According to the email about the matrix summation formula in R, at what value does i start in the inner summation of the first post?

■ **TEXT EXCERPT**
_ _ _
On 24-08-2013, at 23:13, Sebastian Hersberger <sebastian.hersber...@unibas.ch> 
wrote:

> Thanks. I restate my problem/question and hope its better understandable now.
> 
> Let us define A and B as kxk matrices. C is the output (matrix), which I try 
> to calculate for differnt i values. 
> 
> So for example: I want to caluclate the matrix C for the value i=10:
> 
> Therefore, I set:
> 
> i <- c(0, 1, 2, 3, 4, 5, 6, 7, 8, 9, 10)
> 
> Finally, I have to define the summation formula in R. My question is how this 
> following summation formula has to be applied to R.
> 
> The arithmetic form of the formula equals:
> 
> C = (Σ(from i=0 to i)  A^i ) x B x (Σ(from i=0 to i) A^i )’
> 
> Which means: 
> matrix C equals the sum from i=0 to i times matrix A to the power of i
> times matrix B
> times the transposed/invers of the sum from i=0 to i times matrix A to the 
> power of i


This is not the same (inner) summation as in the first post where i starts at 1 
and goes to j-1.

Original: (Σ_(i=1)^(j-1) A^i ) B (Σ_(i=1)^(j-1) A^i)’
That made me wonder what is supposed to happen when j=1? (Originally j started 
at 1 and stopped at n)

David's solution can be wrapped in a function like this

genAsum <- function(A,n,B) {
    tmp <- Reduce("+", lapply(0:n, FUN=function(j) A%^%j))
    tmp %*% B %*% t(tmp)
_ _ _
■ **EXERCISE DATA**
Simulation summary

| compound | symmetry | system | method | energy relative to the unstrained cell [meV/atom] | mean in-plane stress, positive in tension [GPa] |
|---|---|---|---|---|---|
| Ba2ZrTiO6 | P4/mmm | +2.4% biaxial strain in the (001) plane | r2SCAN+SOC | 16.43 | 7.573 |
_ _ _
■ **WRITTEN ANSWER**
It starts at 1.